Instructions to follow:
According to the passage about a family's views on war and Vietnam, what safe job did the grandfather give up when he enlisted?

Passage:
━━━━━━━━━━━━━━━━━━━━━━━━━━━━━━
Peace Sign cuff links made by Harry Welty’s Uncle Frank, a Korean War Veteran.
Peace Sign cuff links made by Harry Welty’s Uncle Frank, a Korean War Veteran.

I just read a short biographical story about Robert Mueller III which described how he earned a bronze star and a purple heart in Vietnam. The story briefly contrasted Meuller and the draft dodging Donald Trump. It described how Trump has often joked that avoiding STD’s in the 1980’s was “his Vietnam,” and how his constant pursuit of sex marked him as very brave soldier. Both men are five years my senior and reached draft age before the war turned sour.

I had my own Vietnam experience and Like Trump’s it was back here in the states. “My Vietnam” began when I learned what to expect from my Mother when I skinned a knee. She told me, “Don’t cry Harry. Your grandfather was shot” (as a soldier in World War 1) “and he didn’t cry.” 
I learned at a tender age how my Grandfather had been awarded a Congressional Medal of Honor and how he led a company of black soldiers into combat. I learned how he had been appointed as a Kansas State Auditor to fill the empty seat left by a disgraced Democrat. I learned how he protected the Democrats on the Auditor’s staff when the Republican Governor who had appointed him told him to send them packing. And I learned of my Grandfather’s steadfast belief in the credo: “My country right or wrong.” He made sure to tell me that he had only made one serious mistake in his life. It was when he voted for Woodrow Wilson who had campaigned to “Keep America out of War.” 

My Grandfather knew that the United States had no business fighting in a European war. Despite this my Grandfather could not abandon his credo. He was among the first to enlist and in doing so he gave up a safe job as a high school principal. Long after his war time convalescence he would continue to blame Democrats Franklin Roosevelt and Harry Truman for getting us into new wars that all sprung from Wilson’s broken promise.

When I began seventh grade another Democrat, Lyndon Johnson, was getting us mired in Vietnam. My Father, a World War II vet, was outraged. He cussed out LBJ at every announcement of  increasing troop shipments during the evening news. Donald Trump, was also John Kerry’s age. Kerry, a 2004 presidential contender, was a Democrat and like my Grandfather a man of duty. He enlisted and fought in the Mekong River. I can’t help but wonder where the Republican patriots who “swift boated” John Kerry were when the randy, draft-dodger Trump was campaigning to become our Nation’s Commander-and-Chief.

Enrolling in college gave me a four-year student deferment from Vietnam when I was draft bait with a low draft number of #41. Like my Republican father I opposed the war and yet I could not put my Grandfather’s example out of my head especially when I saw a nincompoop burn his draft card in my first few days of college (for more Google “About a Corn Cob snowbizz.com”).

By the time I got to college we had a Republican President and one who may have secretly prolonged the Vietnam War by sabotaging the Paris Peace Talks when he ran for President. It was during the Nixon Administration’s Republican War that I turned my back on “My Country Right or Wrong.” I would only except my Country’s being right.

I began playing the contrarian during those college years. When a group of students marched to occupy our college President’s offices I laid down on the sidewalk in front of their march and forced them to step over me. A few of the saints pointedly drug their feet across my chest.
━━━━━━━━━━━━━━━━━━━━━━━━━━━━━━
Data extract:
DFT results

MnFe4C3 (Cmcm) by r2SCAN → net magnetic moment μ 0.00 μB/atom
Yb2MoN4 (Pnma) by r2SCAN (remark: the magnetic order is undecided) → net magnetic moment μ 0.00 μB/atom
BaV2F12 (R-3m) by HSE06 → net magnetic moment μ 0.00 μB/atom
SrPtS2 (Cmcm) by r2SCAN → net magnetic moment μ 0.00 μB/atom
Pd13Te2 (P-1) by r2SCAN → net magnetic moment μ 0.00 μB/atom
MnPdPt2 (P4/mmm) by r2SCAN → net magnetic moment μ 1.19 μB/atom
In3SbS4 (R-3m) by r2SCAN+rVV10 → net magnetic moment μ 0.00 μB/atom
Mn7Ge (Imm2) by r2SCAN → net magnetic moment μ 0.00 μB/atom
CdGaAsO (P63) by r2SCAN+rVV10 → net magnetic moment μ 0.00 μB/atom
Co2Rh (Fd-3m) by r2SCAN → net magnetic moment μ 1.62 μB/atom
Ta2OsIr (P4/mmm) by PBEsol → net magnetic moment μ 0.00 μB/atom
HfCuAg2 (P4mm) by r2SCAN (remark: the magnetic order is undecided) → net magnetic moment μ 0.01 μB/atom
Mn2Fe2Ir2AlB2 (Cmmm) by r2SCAN (remark: the magnetic order is undecided) → net magnetic moment μ 1.25 μB/atom
In2GeSe2 (P3m1) by r2SCAN+rVV10 → net magnetic moment μ 0.00 μB/atom
Mg3Al3N5 (R-3m) by HSE06 → net magnetic moment μ 0.00 μB/atom
Sr7Ta4V2O21 (P1) by r2SCAN → net magnetic moment μ 0.00 μB/atom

DFT (PBEsol) run on Al3Ga3Sb4As2 (space group P3m1) finished: minimum optical phonon frequency ω_min at the Γ point (imaginary modes negative) = 30.62 1/cm
hybrid DFT (HSE06) run on Y6Ga3O2 (space group I4/mmm) finished: atomic volume = 22.5 Å3/atom
r²SCAN+D3(BJ) run on C12H14N4O6Zn (space group P-1) finished: atomic volume = 9.3 Å3/atom; vs expt.: volume 9.92 Å³/atom (293 K, diffraction)
DFT (PBEsol) run on MgZn7O8 (space group Cm), biaxial ε_∥ = +1.6%, (100) plane finished: atomic volume = 12.0 Å3/atom
WC run on Ca2Cu3As (space group R-3m) (remark: doubtful: it includes the strain energy of another functional's geometry) finished: ΔE_f = -0.31 eV/atom
hybrid DFT (HSE06) run on Ag2HgSiSe2Te2 (space group Pm), uniaxial strain ε = -2.4% along [001] finished: computed E_g^dir = 0.583 eV
HISS run on MnFeCo2Pt6 (space group P21/m) (remark: not the ground state) finished: magnetic moment = 1.45 μ_B/atom
HSE06+D3 run on C6H7NS3 (space group P21/m) finished: atomic volume = 12.4 Å3/atom
DFT (PBEsol) run on CoNiIn2 (space group P3m1) (remark: doubtful) finished: ⟨v_F⟩ = 2.049 10⁵ m/s
optB88-vdW run on Ag5Li3 (space group P4/mmm), +1% biaxial strain in the (110) plane finished: DOS within ~0.2 eV of E_F = 0.352 states/eV per atom
hybrid DFT (HSE06) run on TaW6Ti (space group P4/mmm) finished: DOS within ~0.2 eV of E_F = 0.504 states/eV per atom, Hill shear modulus = 90.05 GPa, Young's modulus E in the Hill approximation = 244.4 GPa, elastic stiffness c11 = 407.7 GPa, elastic stiffness c12 = 236.4 GPa, elastic stiffness c13 = 211.8 GPa
OFR2 run on B2 IrAl, uniaxial strain ε = +1.5% along [001] (remark: doubtful) finished: ⟨v_F⟩ = 4.157 10⁵ m/s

ZrTi3Si4 [Pm] / optB88-vdW / formation energy -0.7 eV/atom
AlCNNb3 [P-3m1] / SCAN+rVV10 (remark: doubtful: it includes the strain energy of another functional's geometry) / formation energy -0.8 eV/atom
GaSbO4 [P2/c] / r²SCAN / formation energy -1.8 eV/atom
Al2GaIr2PdTi3 [Amm2] / HSE / formation energy -1.0 eV/atom
CsIO6Ti [P312] / r2SCAN+D3(BJ) / formation energy -1.7 eV/atom
Ag2AlGaS3Te [P1] / GGA-PBEsol / formation energy -0.5 eV/atom
CuGeNb2 [P4/mmm] / rSCAN (remark: doubtful: it includes the strain energy of another functional's geometry) / formation energy -0.2 eV/atom
Cu4LiTi [F-43m] / HSE / formation energy 0.1 eV/atom
C4CuGaN2P2 [Cmm2] / GGA-PBEsol / formation energy 0.7 eV/atom
Sn2Y2Cu2As3P [Cm] / GGA-PBEsol / formation energy -0.6 eV/atom
Ga2CO [P-4m2] / r²SCAN / formation energy -0.7 eV/atom
CN3NbW3 [P-6m2] / WC (remark: doubtful: it includes the strain energy of another functional's geometry) / formation energy -0.6 eV/atom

With rev-vdW-DF2, we obtain for adsorbed BF₃ on Mo(110) a nearest surface Mo distance from adsorbate F of 2.35 Å, a nearest surface Mo distance from adsorbate B of 2.47 Å and a longest fluorine-boron bond length in the adsorbate of 1.42 Å.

Calculated properties

## BiCr3(BO3)4 (R32, rhombohedral)
DFT-HSE06 results
optical permittivity ε_opt: 4.09
refr. index: 2.02
birefringence δ: 0.094
normal-incidence reflectance below the band gap: 0.114
αel: 23.9 Å³ per formula unit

Computed values

r2SCAN ΔSCF on r2SCAN+rVV10 geometries gives a surface Al atom (bonded to 9 Al, and to Mo of the adsorbate; level with the adsorbate-free surface's top heavy atom) beside the adsorbed product of the step MoOCl4 → MoOCl3* + Cl* on bare Al(111) (coverage 0.91 per nm²) (remark: its lab check passed, but had no case like this; the product may have lower forms) an Al 2p3/2 BE (vs. EF, one-point calibration to experiment) of 72.37 eV, an Al 2p3/2 binding energy shift relative to the substrate peak of -0.28 eV, an Al 2p3/2 XPS shift due to initial-state effects, measured from the substrate's own peak of -0.33 eV and a ΔBE_final(Al 2p3/2) vs. substrate peak of 0.05 eV. harmonic transition-state theory on r2SCAN+rVV10//rev-vdW-DF2 predicts that CH* → C* + H* on O-precovered Mo(110) (10.7 O atoms/nm²) (surface cell area 1.12 nm²) (remark: the same calculation in rev-vdW-DF2 missed its lab check on clean surfaces' barriers; the layer rearranges into a lower form than its reference; the layer has a lower arrangement that the search missed; the layer rearranges into a higher form than its reference, and a lower one may exist) has a common logarithm of the rate constant of the back reaction in s⁻¹ per site, at 300 °C and unit coverages of 3.2. optB88-vdW on rev-vdW-DF2 geometries gives an ordered monolayer of the thiol C6H6S (R-SH → RS* + ½ H2, R = phenyl) on (100) face of bare copper (grafting density 3.94 molecules/nm², 2 per simulation cell) (remark: not checked against measurements; noisy by about 0.05 eV) a work function of the bare surface of 4.84 eV. r2SCAN on r2SCAN+rVV10 geometries predicts that an N atom (bonded to 3 Si, and to Zn of the surface) of intact adsorbed trisilylamine on clean amorphous InGaZnO4 (adsorbed at a surface density of 0.86 × 10¹⁴ per cm²) (remark: one small patch, and a learned potential made the glass; at best metastable, as a reacted form is lower) has a net Bader charge of the nitrogen atom in the ground state of -2.18 e, a N Bader charge (core-hole state, incl. hole charge) of -1.69 e and a Bader electrons gained by the adsorbate upon core-hole creation (overestimates the charge transfer) of 0.27.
Simulation summary

At the DFT-LDA level, the (100) AsNbPTa surface [Imm2] (6.7 Å film) shows a specific surface energy of 2.79 J/m^2.
At the PET-MAD-S 1.6 (machine-learned potential) level, the (11-20) BrClCuLi surface [P3m1] (5.8 Å film) shows a specific surface energy of 0.11 J/m^2.
According to r2SCAN+D3(BJ)-ATM, the (11-20) surface of CsKPtCl3Br3 [R3m] (15.0 Å film) (remark: doubtful: it includes the strain energy of another functional's geometry) has a specific surface energy of 0.16 J/m^2.
At the PET-OMat-S (machine-learned potential) level, the (010) surface of TaW [P2/m] (15.9 Å film) shows a specific surface energy of 2.69 J/m^2.
At the DFT (PBE) level, the (110) surface of rock-salt ScN [Fm-3m] (7.9 Å film) (remark: doubtful: it includes the strain energy of another functional's geometry) shows a specific surface energy of 2.81 J/m^2.
At the PW91 level, the (010) surface of Ru2PAs [Pmn21] (5.6 Å film) (remark: doubtful: it includes the strain energy of another functional's geometry) shows a specific surface energy of 1.71 J/m^2.
According to Stillinger-Weber (force field), the (11-20) face of cadmium zinc sulfide CdZnS2 [R3m] (7.9 Å film) has a specific surface energy of 1.01 J/m^2.
At the rigid-ion Morse (force field) level, the (010) face of strontium calcium oxide SrCa3O4 [C2/m] (8.6 Å film) shows a specific surface energy of 1.32 J/m^2.
According to PET-OMat-S (machine-learned potential), the (010) face of Co-Pt-Al compound CoPt2Al2 [Imm2] (7.4 Å film) has a specific surface energy of 1.66 J/m^2.
According to PET-OMat-S+D3(BJ) (machine-learned potential), the (11-20) wurtzite indium monoantimonide surface (9.2 Å film) has a specific surface energy of 0.49 J/m^2.
At the rev-vdW-DF2 level, the (100) face of lithium gold oxide LiAuO [I4/mmm] (9.2 Å film) (remark: doubtful: it includes the strain energy of another functional's geometry) shows a specific surface energy of 1.80 J/m^2.
According to SevenNet-l3i5 (machine-learned potential), the (100) face of zirconium oxide (ZrO2) [P4_2/nmc] (5.4 Å film) has a specific surface energy of 1.53 J/m^2. Experimentally, ZrO2 (tetragonal, P42/nmc) has a mean surface energy of 0.9 J/m² (powder, nanostructure, surface enthalpy, nanocrystalline, area from XRD crystallite size, oxide melt solution calorimetry).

- Cs₂SrBr₄ [Cmce]: HSE theoretical E_g 5.46 eV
{"compound": "In6Te3SeS2", "system": "sheet", "method": "PBE", "calculated electronic band gap [eV]": 1.3}
{"compound": "ferroelectric lithium tantalate(11-20) surface", "space_group": "R3c", "system": "7.8 Å film", "method": "PBE", "calculated electronic band gap [eV]": 3.1, "observed": "bulk LiTaO3 (R3c): band gap 4.7 eV"}
{"compound": "Hf3CN2(10-10) surface", "space_group": "P-3m1", "system": "8.4 Å film", "method": "PBE", "calculated electronic band gap [eV]": 0.0}
{"compound": "zinc silicon nitride", "space_group": "P3m1", "method": "r²SCAN+rVV10", "calculated electronic band gap [eV]": 1.1}
{"compound": "MgBe2B2O6", "space_group": "Pnnm", "method": "HSE06@PBE", "calculated electronic band gap [eV]": 8.1}
{"compound": "ordered HgTe0.25S0.75", "space_group": "P-43m", "method": "PBEsol+D3(BJ)", "calculated electronic band gap [eV]": 0.0}
{"compound": "TaWMo", "system": "(100) film, about 8 Å thick (on the ordered crystal's own axes)", "method": "WC", "calculated electronic band gap [eV]": 0.0}
{"compound": "ordered PtPdSe3Te0.5S0.5", "space_group": "P1", "method": "rev-vdW-DF2", "calculated electronic band gap [eV]": 0.2}
{"compound": "GeSiO4", "space_group": "Cmmm", "system": "(100) surface, 12.3 Å film", "method": "rSCAN", "calculated electronic band gap [eV]": 3.2}
{"compound": "ordered Sn0.5Ge0.5Se0.5Te0.5(11-20) surface", "space_group": "R3m", "system": "4.2 Å film", "method": "r²SCAN+rVV10", "calculated electronic band gap [eV]": 0.9}
{"compound": "HfZrGeTiO8", "space_group": "P2", "method": "PBEsol", "calculated electronic band gap [eV]": 3.1}
{"compound": "ordered InAs0.5P0.5", "space_group": "P-4m2", "method": "WC", "calculated electronic band gap [eV]": 0.0}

Calculated properties

1. MgSe in I4/mcm: r²SCAN magnetic moment 0.00 μB/atom
2. SrErAgSi3 in No. 69: r²SCAN (remark: 4f moments left out) magnetic moment 0.00 μB/atom
3. HgAs2S4 in No. 5: r²SCAN magnetic moment 0.00 μB/atom
4. Hf5TiN5 in No. 12: r²SCAN magnetic moment 0.00 μB/atom
5. Mn2NbAl in Fm-3m: PBEsol magnetic moment 0.50 μB/atom
6. Bi2Co2O5 in No. 139: r2SCAN+U+rVV10 magnetic moment 0.00 μB/atom
7. Sr6ZrTi3Tc2O18 in No. 14: r2SCAN+U magnetic moment 0.00 μB/atom
8. KBe16Sb5O28 in No. 35: r²SCAN magnetic moment 0.00 μB/atom
9. ZrAsSe in No. 71: r2SCAN+D4 magnetic moment 0.00 μB/atom
10. Ta3V in No. 58: r²SCAN (remark: the magnetic order is undecided) magnetic moment 0.00 μB/atom
11. NaBaMnRuO6 in No. 216: r²SCAN magnetic moment 0.01 μB/atom
12. YScMnNiIr in No. 62: r²SCAN magnetic moment 0.00 μB/atom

Y-Rh-Cu compound Y$_{3}$Rh$_{2}$Cu (P$\bar{3}$m1)
functional: r²SCAN
imaginary part of the interband dielectric function at 3 eV: 8.0
imaginary part of the interband dielectric function at 5 eV: 10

1. [B(H3SiO4)(OH)2] in aqueous solution, trigonal planar, singlet, ligand bound by 1 O, protonated at O ×3; ligand, in any protonation state: silicate: ωB97M-V/SMD//B3LYP-D4 with no outer waters partial charge on B from IAO population analysis 0.99 e, H3SiO4 ligand charge (IAO) -0.36 e, average OH ligand charge (IAO) -0.32 e, max q_IAO(H) 0.428 e
2. [B(O2)(OH)3]²⁻(aq), tetrahedral, singlet, ligand bound by 1 O; ligand, in any protonation state: peroxide: ωB97M-V/SMD//B3LYP-D4 with no outer waters partial charge on B from IAO population analysis 0.89 e, O2 ligand charge (IAO) -1.42 e, average OH ligand charge (IAO) -0.49 e, max q_IAO(H) 0.383 e
3. aqueous [B(OH)4]⁻ ion, singlet tetrahedral complex: ωB97M-V/SMD//B3LYP-D4 with no outer waters partial charge on B from IAO population analysis 0.91 e, average OH ligand charge (IAO) -0.48 e, max q_IAO(H) 0.384 e
4. [B(C6H6O7)(OH)(H2O)] in aqueous solution, tetrahedral, singlet, ligand bound by 1 alcohol O and 1 carboxyl O, protonated at carboxyl O ×2; ligand, in any protonation state: citrate: ωB97M-V/SMD//B3LYP-D4 with no outer waters partial charge on B from IAO population analysis 0.93 e, intrinsic atomic orbital charge on the citrate ligand -0.86 e, partial charge on the hydroxide ligand from intrinsic atomic orbital analysis -0.35 e, total IAO partial charge of the H₂O ligand 0.28 e, max q_IAO(H) 0.454 e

First-principles data

r²SCAN run on CrFe2Pd2 (Fmmm) (remark: doubtful: the cell and its end members may not have kept one structure) finished: energy of mixing from Cr3Pd2 and Fe3Pd2 in the I4/mmm structure = 44.42 meV/atom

DFT results

crystal & space group & method & volume [Å³ per atom] & measured \\
\hline
Zn$_{5}$Ge & Cmmm, no. 65 & r²SCAN & 15.2 & - \\
CdTlAsTe$_{3}$ & P2$_{1}$/m, no. 11 & r2SCAN+rVV10 & 31.2 & - \\
BiInAg & F$\bar{4}$3m, no. 216 & r2SCAN+rVV10 & 26.4 & - \\
LiICl$_{4}$ & P2$_{1}$/c, no. 14 & r2SCAN+rVV10 & 25.3 & - \\
Fe3B2 & Immm & r²SCAN & 9.0 & - \\
IrLi$_{6}$O$_{6}$ & R$\bar{3}$, no. 148 & r²SCAN & 9.3 & - \\
Pt5RhSe12 & C2/m & r2SCAN+rVV10 & 21.2 & - \\
RhNbTaTi & F$\bar{4}$3m, no. 216 & r²SCAN & 16.1 & - \\
ZrTi2Nb2 & P2/c & r²SCAN & 18.7 & - \\
UNiRbSe$_{3}$ & Cmcm, no. 63 & r2SCAN+rVV10 & 26.6 & - \\
HfSe & I41md & r²SCAN & 19.4 & - \\
LaRu2SiC & Cmcm & r²SCAN & 16.1 & - \\
Ga$_{3}$Ag$_{2}$ & C2/c, no. 15 & r²SCAN & 18.4 & - \\
RbSeO$_{2}$F & P2$_{1}$/m, no. 11 & r²SCAN & 20.2 & - \\
ZnFeLa$_{4}$ & C2/c, no. 15 & r²SCAN & 29.9 & - \\
MgCu2-type Al$_{2}$Ca & - & r²SCAN & 21.2 & volume = 21.49 Å³/atom (diffraction) \\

[PBEsol] GaK4Br5 (I4, #79): lowest Γ-point phonon frequency excluding acoustic modes (imaginary reported as negative) = 36.69 cm⁻¹, average high-frequency dielectric constant = 3.130, direction-averaged n(0) = 1.769, Δn (n_e − n_o) = 0.027
[HSE06] HfSiO4 (Pnc2, #30), same cell size and shape as SiGeO4: calculated minimum direct energy gap = 6.893 eV
[r2SCAN] Au2HgSiSe4 (I-42m): cell volume per atom = 25.5 A^3/atom
[LDA] 10H-SiC (P3m1), -0.5% uniaxial strain along [0001]: strain energy E_s = 0.452 meV atom⁻¹, uniaxial normal stress (compression negative) = -2.771 GPa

Simulation summary

| Compound | Space group | Theory | Net magnetic moment [μB per atom] |
|---|---|---|---|
| Ba-Cu compound Ba4Cu | Cmce | r²SCAN+rVV10 | 0.1 |
| strontium gallium oxide (Sr3Ga2O6) | I4/mmm | HSEsol | 0.0 |
| lanthanum tin bromide (La4Sn2Br3) | P-3m1 | optB86b-vdW | 0.0 |
| HgSb4Te7 | P-3m1 | HSE06+D3 | 0.0 |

Computed values

When ordered W0.75Mo0.25S2 (space group Cm) is calculated with PBE+D3(BJ), the average bond length from W to its 6 closest atoms is 2.405 Å.
When O8SnW3 (space group Immm) is calculated with r2SCAN, the average bond length from W to its 6 closest atoms is 2.018 Å.
When HfMoN4W2 (space group Pm) is calculated with LDA, the average bond length from W to its 6 closest atoms is 2.171 Å and the average bond length from Hf to its 6 closest atoms is 2.199 Å.
When TiMoWReS8 (space group Pmm2) is calculated with PBE+D3(BJ), the average bond length from W to its 6 closest atoms is 2.415 Å.
When NbMoW2Se8 (space group Pmm2) is calculated with r2SCAN+D3(BJ), the average bond length from W to its 6 closest atoms is 2.536 Å.
We ran rev-vdW-DF2 on Mo2SeTe7W2 (space group Pm) and found that its average bond length from W to its 6 closest atoms is 2.695 Å.
When Mo3Se2Te6W (space group Pmm2) is calculated with rev-vdW-DF2, the average bond length from W to its 6 closest atoms is 2.725 Å.
When Mo2S5Se3TaW (space group Pm) is calculated with PBE+D3(BJ), the average bond length from W to its 6 closest atoms is 2.454 Å and the average bond length from Ta to its 6 closest atoms is 2.498 Å.
We ran PBE+D3(BJ) on Mo2S5Se3W2 (space group Pm) and found that its average bond length from W to its 6 closest atoms is 2.456 Å.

Formula & System & Theory & Remark & Result \\
\hline
bixbyite indium(III) oxide & nearest-neighbor Mg$_{\mathrm{In}}$–V$_{\mathrm{In}}$ pair, charge -1, spin 1/2, on the In site with 6 O at a mean 2.18 Å and the In site with 6 O at a mean 2.19 Å, about C1 symmetry, nucleus: O with 1 O at 1.31 Å and 1 In at 2.47 Å, with the most spin & PBEsol on HSE06 geometries & - & isotropic ¹⁷O hyperfine coupling a -23.7 MHz; axial ¹⁷O hyperfine coupling b (A∥ = a + 2b) -80.5 MHz; net spin on the atom (in its Voronoi cell) 0.479 electrons \\
gaseous Al(MeCp)Me2 & name: dimethyl(methylcyclopentadienyl)aluminium & ωB97X-D3(BJ) & - & Hirshfeld charge on the Al atom 0.49 e; Hirshfeld charge on the methylcyclopentadienyl ligand -0.05 e; Hirshfeld charge on each methyl ligand -0.22 e \\
substrate-free Hf$_{0.5}$Zr$_{0.5}$O$_{2}$ film 8 cation layers thick, cut parallel to the (011) plane of the non-polar Pbcn crystal & indexing cell: 4.9 × 5.7 × 5.2 Å, cation order: alternating Hf/Zr planes, adsorbates: none & r2SCAN+rVV10 & not checked against measurements & effective coordination number in cation layer 7 (counted from the face with the higher vacuum level) 5.6; effective coordination number in cation layer 8 (counted from the face with the higher vacuum level) 4.5 \\
CH3CCH adsorbed on Si-terminated hexagonal MoSi2(10-11) & - & detailed balance with unit sticking on r2SCAN+rVV10//rev-vdW-DF2 & the same calculation in rev-vdW-DF2 missed its lab check on binding energies & log10 of the desorption rate constant in s⁻¹ (200 °C) -11.4; log10 of the desorption rate constant in s⁻¹ (300 °C) -6.3; log10 of the desorption rate constant in s⁻¹ (400 °C) -2.7 \\
elementary step SiHF$_{2}$* → SiF$_{2}$* + H* at the Co/Si-terminated (100) surface of CoSi & - & harmonic transition-state theory on r2SCAN+rVV10//rev-vdW-DF2 & the same calculation in rev-vdW-DF2 missed its lab check on barriers; a stray imaginary mode, so a lower structure may lie near; no saddle was found on the path; the slab's lower magnetic state isn't used & log10 of the forward rate constant in s⁻¹ (200 °C) 9.8; log10 of the forward rate constant in s⁻¹ (300 °C) 10.6; log10 of the forward rate constant in s⁻¹ (400 °C) 11.2; log10 of the backward rate constant in s⁻¹ (300 °C, per site at unit coverages) 13.1 \\
cyclo[C(CH2)CHCHCHCH] adsorbed on Al/Sc-terminated Al3Sc(111) & - & detailed balance with unit sticking on r2SCAN+rVV10//rev-vdW-DF2 & the same calculation in rev-vdW-DF2 missed its lab check on binding energies & log10 of the desorption rate constant in s⁻¹ (200 °C) -9.3; log10 of the desorption rate constant in s⁻¹ (300 °C) -4.6; log10 of the desorption rate constant in s⁻¹ (400 °C) -1.3 \\
Si(100)(2×1)-H, one H atop each dimer atom & etch step (*Si)SiF3 → *SiF + SiF2(g) (SiF2 leaving; once the site has reacted with 2 HF), A = 1.18 nm² per surface cell & rev-vdW-DF2//r2SCAN+rVV10 & r2SCAN+rVV10 missed its lab check on desorption & reaction energy (to the separated products) 1.82 eV; desorption energy of the gaseous product 0.30 eV \\
single gas-phase pair of neutral Ge and Y atoms & lowest electronic state identified & scalar-relativistic r2SCAN & - & highest occupied orbital energy (2.2 Å apart) -3.70 eV \\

Simulation summary

PBEsol predicts that Mg3IrNi2In3 (space group P-62m) has a DOS within ~0.2 eV of EF of 0.443 states/eV per atom, a G_Hill of 40.58 GPa, an aggregate Young's modulus Y (VRH) of 106.4 GPa, an elastic stiffness c11 of 164.4 GPa, an elastic stiffness c12 of 67.03 GPa and an elastic stiffness c13 of 73.06 GPa.
WC gives WMoSn (space group I4/mmm) (+1% biaxial strain in the (001) plane) a DOS within ~0.2 eV of EF of 0.367 states/eV per atom.
MVS predicts that Zr3S4Te2 (space group P3m1) (-1% biaxial strain in the (0001) plane) has a DOS within ~0.2 eV of EF of 0.182 states/eV per atom.
PBEsol predicts that ZrPdNiSn (space group F-43m) has a DOS within ~0.2 eV of EF of 0.519 states/eV per atom, an average electron speed at the Fermi level of 4.137 10⁵ m/s, a G_Hill of 30.59 GPa, an aggregate Young's modulus Y (VRH) of 86.34 GPa, an elastic stiffness c11 of 174.5 GPa and an elastic stiffness c12 of 155.9 GPa.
Calculated properties

Cs2HOCl (space group P21/m) was studied in WC, where its calculated band gap equals 3.56 eV.
The (001) surface of Ta6Mo5Co (space group Immm) (13.5 Å film) was studied in r2SCAN+rVV10, where its calculated band gap equals 0.00 eV.
Within HSE06, the tetragonal ordered Ga0.4Al0.6As0.6Sb0.4 (100) surface (space group #119) (8.3 Å film) is found to have a calculated band gap of 1.34 eV.
face-centered cubic Zr was studied in HSE06, where its calculated band gap equals 0.00 eV. As measured, Zr (hexagonal, P63/mmc) has a band gap of 0 eV (a metal, no gap).
the tetragonal SnAuPd (110) surface (space group #107) (15.0 Å film) was studied in LDA, where its calculated band gap equals 0.00 eV.
Within HSE06, orthorhombic ordered Cd0.5Zn0.5O (space group #33) is found to have a calculated band gap of 1.61 eV.
FePd2Zn (space group P4/mmm) was studied in WC, where its calculated band gap equals 0.00 eV.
━━━━━━━━━━━━━━━━━━━━━━━━━━━━━━
Expected answer:
He gave up a job as a high school principal.